The new fix for shutdown-on-init on Focal is simpler:
Skip the XML update on init if libvirt is shutting down.

This is based on 2 points:

1) The XML update on initialization will not be used at all
   in this run of libvirtd, since libvirtd is shutting down.

2) The XML update in _this_ initialization will be overwritten
by the XML update in the _next_ initialization anyway!

Hence, it is OK to skip this XML update if shutting down.

Revision history for this message
Mauricio Faria de Oliveira (mfo) wrote :

Test packages with the new fix in ppa:mfo/lp2059272
built correctly in all supported architectures.

The next 3 comments show steps to reproduce/verify
the issue/fix with the test packages -- all passed.

Environment
---

LXD virtual machine

 lxc launch --vm ubuntu:focal lp2059272-focal
 lxc exec lp2059272-focal -- su - ubuntu

Enable PPA & debug symbols

 sudo add-apt-repository -yn ppa:mfo/lp2059272
 sudo sed '/^deb / s,$, main/debug,' -i /etc/apt/sources.list.d/mfo-ubuntu-lp2059272-focal.list
 sudo apt update

Install packages

 sudo apt install --yes libvirt{0,-daemon{,-driver-qemu,-system}}{,-dbgsym} libvirt-daemon-system-systemd libvirt-clients gdb qemu-system-x86
        newgrp libvirt # or logout/login

 $ apt-cache policy libvirt-daemon
 libvirt-daemon:
   Installed: 6.0.0-0ubuntu8.19
   Candidate: 6.0.0-0ubuntu8.19
   Version table:
  *** 6.0.0-0ubuntu8.19 500
  500 http://ppa.launchpad.net/mfo/lp2059272/ubuntu focal/main amd64 Packages
  100 /var/lib/dpkg/status
      6.0.0-0ubuntu8.16 500
  500 http://archive.ubuntu.com/ubuntu focal-updates/main amd64 Packages
  500 http://security.ubuntu.com/ubuntu focal-security/main amd64 Packages
      6.0.0-0ubuntu8 500
  500 http://archive.ubuntu.com/ubuntu focal/main amd64 Packages

Libvirtd debug logging

 cat <<-EOF | sudo tee -a /etc/libvirt/libvirtd.conf
 log_filters="1:qemu 1:libvirt"
 log_outputs="3:syslog:libvirtd 1:file:/var/log/libvirt/libvirtd-debug.log"
 EOF

Revision history for this message
Mauricio Faria de Oliveira (mfo) wrote :
Download full text (3.7 KiB)

Steps with test packages on Focal (normal restarts)
---

Restart libvirt 100 times with 10 QEMU domains.

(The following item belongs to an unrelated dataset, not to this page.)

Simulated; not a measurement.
{"formula": "C7H6Cl4N2O2", "space_group": "Cc", "property": "orbital make-up of the electronic states", "method": {"name": "r²SCAN+rVV10, with Löwdin's projections of the states", "program": "our DFT code", "known_error": "In our tests on 61 crystals, our DFT code and VASP agreed within 0.05 eV on a centre and 1 point on a share nine times in ten, but another choice of orbitals often changes a share by 10 to 60% of itself, and typically moves a centre by 0.1 eV, or by 0.3 for an early metal's d and 0.7 for a metal's p."}, "notes": ["Our DFT code projects the states on free atoms' orbitals, made orthogonal by Löwdin's method, and our own script averages over energy, so counts and shares are approximate.", "A shell's centre is the mean energy of the middle 80% of its filled states, over all its element's atoms, and its marks are the means around their 10% and 90% points. Its count includes its share of the bonds, so a formally empty shell has one too.", "Energies are from the valence-band top, and states are counted down to −12 eV. A shell may have gaps between its marks, so its centre is a mean and needn't be a level. Weight in a distant band can pull a mark far out, and the centre too.", "The shares of the highest filled and the lowest empty state are means over any states that are degenerate with them. Those within 0.3 eV can differ, since a flatter band nearby can outweigh that state.", "The rest of the states lies in shells that aren't named, such as most elements' outer s, or in no orbital, as between the atoms.", "The remaining notes are on the crystal's structure and ground state.", "In a crystal of molecules, the gap in r²SCAN+rVV10 was typically 35 to 45% narrower than by G₀W₀ in our tests."], "caution": "Some of these results are doubtful; see the notes after them.", "structure": {"cell": {"a": 5.551, "b": 17.193, "c": 11.275, "beta": 92.46}, "sites": [["C", "4a", 0, 0.0972, 0], ["C", "4a", -0.0128, 0.3891, 0.9538], ["C", "4a", 0.0767, 0.3786, 0.0713], ["C", "4a", 0.112, 0.3606, 0.8614], ["C", "4a", 0.2913, 0.3411, 0.0919], ["C", "4a", 0.3317, 0.3205, 0.884], ["C", "4a", 0.3639, 0.3242, 0.4699], ["H", "4a", 0.0665, 0.2196, 0.518], ["H", "4a", 0.0443, 0.3667, 0.7705], ["H", "4a", 0.1122, 0.2423, 0.3207], ["H", "4a", 0.3722, 0.3314, 0.1798], ["H", "4a", 0.3187, 0.0802, 0.4372], ["H", "4a", 0.3965, 0.2923, 0.7135], ["O", "4a", 0.2798, 0.2894, 0.5568], ["O", "4a", 0.3604, 0.3041, 0.3648], ["N", "4a", 0.4126, 0.3138, -0.0011], ["N", "4a", 0.461, 0.2899, 0.7995], ["Cl", "4a", 0.3071, 0.1228, 0.0347], ["Cl", "4a", 0.3788, 0.4512, 0.6228], ["Cl", "4a", 0.4138, 0.0887, 0.688], ["Cl", "4a", 0.4866, 0.4668, 0.3764]], "relaxed_in": "r²SCAN+rVV10", "starting_structure": "a measured one from the Crystallography Open Database"}, "values": {"filled_shells": {"C 2p": {"electrons_per_atom": 2.4, "centre_eV": -5.78, "lower_mark_eV": -9.9, "upper_mark_eV": -1.8}, "H 1s": {"electrons_per_atom": 0.6, "centre_eV": -7.0, "lower_mark_eV": -10.2, "upper_mark_eV": -4.2}, "O 2p": {"electrons_per_atom": 4.7, "centre_eV": -3.42, "lower_mark_eV": -7.4, "upper_mark_eV": -1.1}, "N 2p": {"electrons_per_atom": 3.7, "centre_eV": -6.04, "lower_mark_eV": -10.2, "upper_mark_eV": -1.0}, "Cl 3p": {"electrons_per_atom": 5.0, "centre_eV": -3.33, "lower_mark_eV": -7.1, "upper_mark_eV": -1.7}}, "shares_within_0.3_eV_of_the_valence_band_top_percent": {"C 2p": 46, "N 2p": 37, "Cl 3p": 14, "O 2p": 2, "the rest": 1}, "shares_within_0.3_eV_of_the_conduction_band_bottom_percent": {"C 2p": 71, "N 2p": 17, "Cl 3p": 3, "the rest": 8}, "shares_of_the_highest_filled_state_percent": {"C 2p": 45, "N 2p": 37, "Cl 3p": 16, "O 2p": 1, "the rest": 1}, "shares_of_the_lowest_empty_state_percent": {"C 2p": 70, "N 2p": 17, "Cl 3p": 4, "the rest": 9}}, "ground_state": {"method": "r²SCAN+rVV10", "program": "our DFT code", "energy_above_hull_meV_per_atom": 207, "magnetic_order": "none"}, "notes_on_the_results": {"notes": ["What a shell has below the lowest energy that is counted, as in the 2s bands of N, O and F, is left out, so its count can be short. That limit may run through a band here, so the marks and centres of H 1s and N 2p may depend on it."]}, "run_times": {"this_property": ["Our DFT code, r²SCAN+rVV10 single point with density of states (42 atoms, 75 k-points, 605-point k-mesh for the density of states): 3.0 min on 16 vCPUs (AMD EPYC)."]}}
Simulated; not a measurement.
{"material": "amorphous Hf₇₈Y₂₂ oxynitride with 47% N", "nominal_atomic_percent": {"Hf": 30.83, "N": 28.43, "O": 32.05, "Y": 8.69}, "how_its_cells_were_made": "The learned potential PET-MAD-S 1.6 cooled 6 melts of about 101 atoms (starting temperature 4500 K) at 98 to 300 K/ps, with its pressure corrected to DFT's, to 45% of their starting temperature, and then to 300 K in a few ps. VASP, in r²SCAN+rVV10 without spin, then relaxed each glass's atoms and volume at 0 K. Springs kept the hot anions from pairing. So fast a quench leaves more disorder than a real glass has, and the composition may really crystallise or unmix.", "cell": "Number 5 of 6. One cell's values scatter about the glass's.", "atoms_in_the_cell": {"Hf": 31, "N": 29, "O": 32, "Y": 9}, "structure": {"method": "A learned potential's quench, last relaxed in r²SCAN+rVV10 by our DFT code.", "cubic_cell_side_angstrom": 11.151, "positions_angstrom": {"Hf": [[10.12, 10.33, 10.65], [9.56, 6.34, 3.03], [4.84, 7.57, 2.6], [10.37, 1.82, 8.85], [1.32, 1.12, 4.35], [7.31, 7.61, 9.15], [3.22, 10.31, 2.05], [8.04, 10.93, 8.12], [2.23, 10.09, 9.7], [9.7, 0.85, 2.17], [9.3, 8.19, 6.57], [1.71, 3.52, 6.78], [4.38, 3.6, 4.54], [0.02, 9.03, 3.87], [6.35, 9.63, 4.56], [10.87, 7.76, 9.48], [4.64, 7.14, 10.75], [1.6, 7.07, 7.07], [1.64, 4.82, 9.87], [0.47, 10.51, 7.21], [6.89, 4.83, 1.91], [1.8, 5.56, 4.14], [4.48, 5.52, 7.48], [9.99, 5.02, 7.6], [8.15, 8.36, 0.98], [7.67, 2.18, 10.93], [9.12, 0.18, 5.21], [6.96, 1.92, 3.55], [7.34, 6.19, 5.17], [6.66, 3.13, 6.84], [4.72, 9.02, 7.88]], "N": [[6.59, 9.5, 8.63], [6.37, 8.36, 0.03], [8.16, 4.92, 3.72], [1.76, 9.35, 2.96], [4.69, 9.72, 3.3], [8.14, 2.15, 1.76], [7.53, 11.1, 3.72], [3.11, 6.66, 3.09], [5.66, 2.19, 5.29], [9.83, 0.82, 7.17], [0.23, 3.68, 8.43], [1.43, 8.86, 8.09], [8.8, 0.59, 9.86], [5.45, 3.49, 2.77], [10.6, 11.06, 3.8], [5.37, 6.06, 1.31], [0.74, 9.11, 10.8], [2.47, 5.43, 8.12], [5.42, 6.8, 8.85], [8.38, 6.36, 1.37], [0.2, 6.11, 10.62], [5.18, 3.71, 8.11], [10.7, 6.94, 7.51], [1.95, 10.84, 5.75], [4.02, 10.94, 8.59], [9.07, 8.34, 10.41], [2.62, 3.33, 10.95], [6.31, 7.6, 4.1], [9.21, 7.41, 4.72]], "O": [[9.09, 10.21, 1.27], [0.39, 2.37, 5.63], [10.61, 7.97, 2.27], [4.93, 9.95, 6.03], [7.57, 7.24, 7.01], [3.69, 8.52, 1.05], [5.69, 5.0, 5.73], [6.97, 1.38, 7.7], [0.65, 0.3, 9.13], [2.89, 2.32, 5.23], [3.79, 8.73, 9.75], [7.19, 4.13, 0.07], [5.86, 1.36, 10.67], [0.28, 4.95, 5.9], [2.66, 2.18, 7.87], [9.16, 3.16, 9.83], [0.05, 5.23, 3.12], [10.93, 0.82, 0.55], [3.03, 0.1, 0.15], [3.02, 4.9, 5.68], [8.45, 4.31, 6.55], [3.67, 7.59, 6.69], [8.74, 5.97, 9.01], [10.53, 9.6, 5.8], [2.88, 6.1, 11.11], [2.62, 0.98, 2.78], [8.59, 2.11, 4.72], [1.28, 7.55, 5.08], [0.02, 2.26, 2.83], [2.54, 3.92, 3.21], [9.83, 9.51, 8.34], [7.94, 9.92, 6.17]], "Y": [[3.09, 8.97, 4.92], [5.4, 10.39, 10.48], [1.58, 1.9, 1.14], [10.14, 3.61, 4.46], [9.27, 5.12, 10.86], [4.08, 2.22, 9.52], [1.49, 7.57, 1.17], [3.68, 4.58, 1.51], [3.95, 0.84, 6.52]]}}, "density": {"method": "The volume that VASP's r²SCAN+rVV10 gave after the learned potential's quench.", "known_error": "It was 4% from the measured density (root mean square) in 45 oxide glasses and dense films.", "g_per_cm3": 8.68}, "thermal_conductivity": {"method": "Calculated by the harmonic theory of Allen and Feldman, in r²SCAN+rVV10 without spin, by our plane-wave PAW DFT code. That relaxed the cell's atoms again at its volume, to 0.003 eV/Å, and found its force constants by perturbation theory, at 500 eV and Γ. They were interpolated to 4×4×4 wavevectors, with the long-ranged forces of the Born charges. A mode's diffusivity sums its couplings to the others by the heat flux, and we gave that sum's delta function a Gaussian's standard deviation of 1.1 meV, which is four spacings of the lower half of the modes. The modes have Bose–Einstein statistics, and the structure is frozen at every temperature. Anharmonicity, the long free paths of sound waves, any electrons' heat and a film's interfaces are left out.", "known_error": "It usually reads low, and it failed its check on films. For about 55 bulk oxide glasses at room temperature, it gave a median 0.8 of the measured value, and 0.65 to 1.1 for eight in ten. About a quarter of those were measured as diffusivities, which we multiplied by our own heat capacities. For 19 oxide and nitride films the median was 0.8 too, but that range was 0.5 to 1.6, and it predicted the changes between one laboratory's films no better than assuming none. In–Zn and In–Ga–Zn oxides read 0.45 to 0.75, and no oxide of Hf or Zr could be checked. Other temperatures are nearly unchecked, and the cold values can be much lower still, as Si₃N₄'s was at 100 K.", "at_300_k_w_per_m_k": 0.786, "along_x_y_and_z_at_300_k_w_per_m_k": [0.772, 0.786, 0.799], "by_temperature_w_per_m_k": {"100 K": 0.414, "150 K": 0.553, "200 K": 0.657, "250 K": 0.732, "300 K": 0.786, "400 K": 0.852, "500 K": 0.889, "600 K": 0.911}}, "dielectric_response": {"method": "Perturbation theory in r²SCAN+rVV10 by our DFT code, on a shifted 2×2×2 mesh, with the ions' part from the harmonic modes at Γ. One soft mode can dominate that part in a cell.", "known_error": "These weren't themselves checked against measurements. In 356 oxide cells both constants were a median 2% above those of a method in VASP, whose static constant erred by about 25% against measured oxides. That one was 1.6 to 1.8 times too high for five of nine films with much La or Zr, and only 0.4 to 0.6 of the four highest measured constants, those of Nb₂O₅, SrTa₂O₆, LaLuO₃ and a bismuth borate.", "electronic_dielectric_constant": 5.57, "static_dielectric_constant": 24.3, "mean_born_charges_e": {"Hf": 4.69, "N": -3.23, "O": -2.67, "Y": 3.76}}, "notes_on_the_results": {"remarks": ["1 of the 6 melts showed Bragg peaks at first, and ended amorphous only when cooled again, faster."]}, "run_times": ["r²SCAN+rVV10 relaxation, perturbation theory with a field and Allen–Feldman sums in our DFT code (101 atoms): 1,001 s on 16 vCPUs (AMD EPYC)."]}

All domains continued to be managed by libvirt.

Create 10 test VMs (test-vm-1, test-vm-2, ..., test-vm-10):

 for NAME in test-vm-{1..10}; do cat <<-EOF >test-vms.xml && virsh define test-vms.xml && virsh start $NAME; done
 <domain type='qemu'>
   <name>${NAME}</name>
   <os>
     <type>hvm</type>
   </os>
   <memory unit='MiB'>32</memory>
   <vcpu>1</vcpu>
 </domain>
 EOF

Disable the systemd unit rate limiting for (re)starts:

 sudo mkdir -p /etc/systemd/system/libvirtd.service.d/
 cat <<EOF | sudo tee /etc/systemd/system/libvirtd.service.d/override.conf
 [Unit]
 StartLimitIntervalSec=0
 EOF
 sudo systemctl daemon-reload

Now, we'll restart libvirtd 100 times with a configurable interval between restarts.

We'll restart it 100 times _for each_ configurable interval, so as to stress the
initialization code path running at that time to go together with shutdown path
in subtle variations of timing.

The restart intervals range from 0.1 seconds to 2.0 seconds, in steps of 0.1 second.
(i.e., we restart libvirtd (2.0 / 0.1) * (1 + 100) = 2020 times in this test.)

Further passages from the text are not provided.